- _WORK REQUEST_: Copy the listing below in full, exactly as given.

====== DATA PROVIDED ======

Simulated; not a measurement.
{"formula": "VFeIr6", "space_group": "P4/mmm", "property": "Bader charges", "method": {"name": "r²SCAN, with Bader's analysis of the density", "program": "our DFT code", "known_error": "In our tests on over 100 crystals, our DFT code's and VASP's mean charges of an element differed by 0.01 e in the median, and by about 0.3 e at most, in perchlorates, where our DFT code's match a calculation with all the electrons."}, "notes": ["A Bader charge is not an oxidation state: in a salt it's usually smaller, and in an alloy it also counts how the atoms share the space.", "Our own script averages the atoms' charges, and gives any maximum of the density on a bond between two like atoms of a non-metal or metalloid to those atoms.", "Electrons between the atoms, as in an electride, count as an atom's unless the density has a maximum there.", "The values leave out spin–orbit coupling.", "The remaining notes are on the crystal's structure and ground state.", "r²SCAN puts the magnetic metals Cr, Fe and Co too low in energy beside many of their compounds, so one that has been made can seem unstable, most of all where that element is among its competing phases.", "r²SCAN can give a metal moments that are too large, or that the real one lacks, and can choose the wrong order."], "structure": {"cell": {"a": 3.806, "c": 7.628}, "sites": [["V", "1a", 0, 0, 0], ["Fe", "1b", 0, 0, 0.5], ["Ir", "1c", 0.5, 0.5, 0], ["Ir", "1d", 0.5, 0.5, 0.5], ["Ir", "4i", 0, 0.5, 0.2463]], "relaxed_in": "r²SCAN", "starting_structure": "a calculated one from the Alexandria database"}, "values": {"mean_charges_e": {"V": 1.42, "Fe": 0.91, "Ir": -0.39}, "mean_basin_volumes_Å3": {"V": 8.3, "Fe": 9.2, "Ir": 15.5}}, "ground_state": {"method": "r²SCAN", "program": "our DFT code", "energy_above_hull_meV_per_atom": 10, "magnetic_order": "antiferromagnetic"}, "run_times": {"this_property": ["Our DFT code, r²SCAN single point with Bader charges (16 atoms, 400 k-points, spin-polarised): 39 s on 16 vCPUs (AMD EPYC)."]}}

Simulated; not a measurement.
{"formula": "Sr2ZnWO6", "space_group": "Fm-3m", "property": "electric field gradients and quadrupole couplings", "method": {"name": "r²SCAN", "program": "dft", "known_error": "In our tests on 74 crystals, 83 quadrupole couplings of various elements lay typically 10% from the measured ones, and within 25% four times in five, though small ones can be far off."}, "notes": ["The gradients are for atoms at rest. Vzz is the tensor's principal value of largest size. A coupling is the size of eQVzz/h, for the isotope's tabulated quadrupole moment Q (Stone, IAEA, INDC(NDS)-0833, 2021).", "Spin–orbit coupling is left out, which can move the gradients at and beside W. In our tests it moved some heavy elements' by next to nothing, and Bi's in Bi₂Se₃ by over half.", "The remaining notes are on the crystal's structure and ground state.", "A real form can lie above another if it is made at high pressure or temperature. DFT can also misrank two forms, as r²SCAN puts rutile above anatase, and hcp Co above bcc.", "In a wide-gap oxide of Ti, V, Nb, Ta, Mo or W, the gap in r²SCAN is typically 0 to 15% below the measured edge of absorption, by our tests.", "With spin–orbit coupling a gap in r²SCAN is usually too narrow, so it needn't be nearer the real one than the gap without."], "structure": {"cell": {"a": 7.944}, "sites": [["Sr", "8c", 0.25, 0.25, 0.25], ["Zn", "4a", 0, 0, 0], ["W", "4b", 0.5, 0.5, 0.5], ["O", "24e", 0.2594, 0, 0]], "relaxed_in": "r²SCAN", "starting_structure": "a calculated one from the Materials Project"}, "values": {"sites": {"Sr": {"Vzz_1e21_V_per_m2": 0.0}, "Zn": {"Vzz_1e21_V_per_m2": 0.0}, "W": {"Vzz_1e21_V_per_m2": 0.0}, "O": {"Vzz_1e21_V_per_m2": 1.97, "asymmetry": 0.0, "Vzz_axis": "along ⟨100⟩ (along its bonds to W and Zn)", "isotope": "17O", "quadrupole_coupling_size_MHz": 1.22, "highest_NQR_line_MHz": 0.365}}}, "ground_state": {"method": "r²SCAN", "program": "dft", "energy_above_hull_meV_per_atom": 12, "magnetic_order": "none"}, "notes_on_the_results": {"notes": ["Among the atoms of O, Vzz lies along 3 different directions.", "By Löwdin's projections, O's p orbital along the axis of Vzz holds 1.65 electrons, and the two across it 1.68 each on average. These counts move charge from anions to cations, so they compare only between sites with like neighbours, and to about 0.03 electron. In our tests an imbalance of under 0.2 electron followed the gradient poorly.", "The remaining notes are on the crystal's structure and ground state.", "The crystal lies 12 meV per atom above another structure of this formula, a measured one (COD 1563083) in space group P2_1/c."]}, "run_times": {"this_property": ["r²SCAN single point with electric field gradients (10 atoms, 7×7×7 k-mesh): 5 s on 4 vCPUs (AMD EPYC).", "r²SCAN single point (10 atoms, 7×7×7 k-mesh): 6 s on 4 vCPUs (AMD EPYC).", "Together these used 44 vCPU-seconds."]}}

======

- _RESPONSE TO THIS EXERCISE_:
Simulated; not a measurement.
{"formula": "VFeIr6", "space_group": "P4/mmm", "property": "Bader charges", "method": {"name": "r²SCAN, with Bader's analysis of the density", "program": "our DFT code", "known_error": "In our tests on over 100 crystals, our DFT code's and VASP's mean charges of an element differed by 0.01 e in the median, and by about 0.3 e at most, in perchlorates, where our DFT code's match a calculation with all the electrons."}, "notes": ["A Bader charge is not an oxidation state: in a salt it's usually smaller, and in an alloy it also counts how the atoms share the space.", "Our own script averages the atoms' charges, and gives any maximum of the density on a bond between two like atoms of a non-metal or metalloid to those atoms.", "Electrons between the atoms, as in an electride, count as an atom's unless the density has a maximum there.", "The values leave out spin–orbit coupling.", "The remaining notes are on the crystal's structure and ground state.", "r²SCAN puts the magnetic metals Cr, Fe and Co too low in energy beside many of their compounds, so one that has been made can seem unstable, most of all where that element is among its competing phases.", "r²SCAN can give a metal moments that are too large, or that the real one lacks, and can choose the wrong order."], "structure": {"cell": {"a": 3.806, "c": 7.628}, "sites": [["V", "1a", 0, 0, 0], ["Fe", "1b", 0, 0, 0.5], ["Ir", "1c", 0.5, 0.5, 0], ["Ir", "1d", 0.5, 0.5, 0.5], ["Ir", "4i", 0, 0.5, 0.2463]], "relaxed_in": "r²SCAN", "starting_structure": "a calculated one from the Alexandria database"}, "values": {"mean_charges_e": {"V": 1.42, "Fe": 0.91, "Ir": -0.39}, "mean_basin_volumes_Å3": {"V": 8.3, "Fe": 9.2, "Ir": 15.5}}, "ground_state": {"method": "r²SCAN", "program": "our DFT code", "energy_above_hull_meV_per_atom": 10, "magnetic_order": "antiferromagnetic"}, "run_times": {"this_property": ["Our DFT code, r²SCAN single point with Bader charges (16 atoms, 400 k-points, spin-polarised): 39 s on 16 vCPUs (AMD EPYC)."]}}

Simulated; not a measurement.
{"formula": "Sr2ZnWO6", "space_group": "Fm-3m", "property": "electric field gradients and quadrupole couplings", "method": {"name": "r²SCAN", "program": "dft", "known_error": "In our tests on 74 crystals, 83 quadrupole couplings of various elements lay typically 10% from the measured ones, and within 25% four times in five, though small ones can be far off."}, "notes": ["The gradients are for atoms at rest. Vzz is the tensor's principal value of largest size. A coupling is the size of eQVzz/h, for the isotope's tabulated quadrupole moment Q (Stone, IAEA, INDC(NDS)-0833, 2021).", "Spin–orbit coupling is left out, which can move the gradients at and beside W. In our tests it moved some heavy elements' by next to nothing, and Bi's in Bi₂Se₃ by over half.", "The remaining notes are on the crystal's structure and ground state.", "A real form can lie above another if it is made at high pressure or temperature. DFT can also misrank two forms, as r²SCAN puts rutile above anatase, and hcp Co above bcc.", "In a wide-gap oxide of Ti, V, Nb, Ta, Mo or W, the gap in r²SCAN is typically 0 to 15% below the measured edge of absorption, by our tests.", "With spin–orbit coupling a gap in r²SCAN is usually too narrow, so it needn't be nearer the real one than the gap without."], "structure": {"cell": {"a": 7.944}, "sites": [["Sr", "8c", 0.25, 0.25, 0.25], ["Zn", "4a", 0, 0, 0], ["W", "4b", 0.5, 0.5, 0.5], ["O", "24e", 0.2594, 0, 0]], "relaxed_in": "r²SCAN", "starting_structure": "a calculated one from the Materials Project"}, "values": {"sites": {"Sr": {"Vzz_1e21_V_per_m2": 0.0}, "Zn": {"Vzz_1e21_V_per_m2": 0.0}, "W": {"Vzz_1e21_V_per_m2": 0.0}, "O": {"Vzz_1e21_V_per_m2": 1.97, "asymmetry": 0.0, "Vzz_axis": "along ⟨100⟩ (along its bonds to W and Zn)", "isotope": "17O", "quadrupole_coupling_size_MHz": 1.22, "highest_NQR_line_MHz": 0.365}}}, "ground_state": {"method": "r²SCAN", "program": "dft", "energy_above_hull_meV_per_atom": 12, "magnetic_order": "none"}, "notes_on_the_results": {"notes": ["Among the atoms of O, Vzz lies along 3 different directions.", "By Löwdin's projections, O's p orbital along the axis of Vzz holds 1.65 electrons, and the two across it 1.68 each on average. These counts move charge from anions to cations, so they compare only between sites with like neighbours, and to about 0.03 electron. In our tests an imbalance of under 0.2 electron followed the gradient poorly.", "The remaining notes are on the crystal's structure and ground state.", "The crystal lies 12 meV per atom above another structure of this formula, a measured one (COD 1563083) in space group P2_1/c."]}, "run_times": {"this_property": ["r²SCAN single point with electric field gradients (10 atoms, 7×7×7 k-mesh): 5 s on 4 vCPUs (AMD EPYC).", "r²SCAN single point (10 atoms, 7×7×7 k-mesh): 6 s on 4 vCPUs (AMD EPYC).", "Together these used 44 vCPU-seconds."]}}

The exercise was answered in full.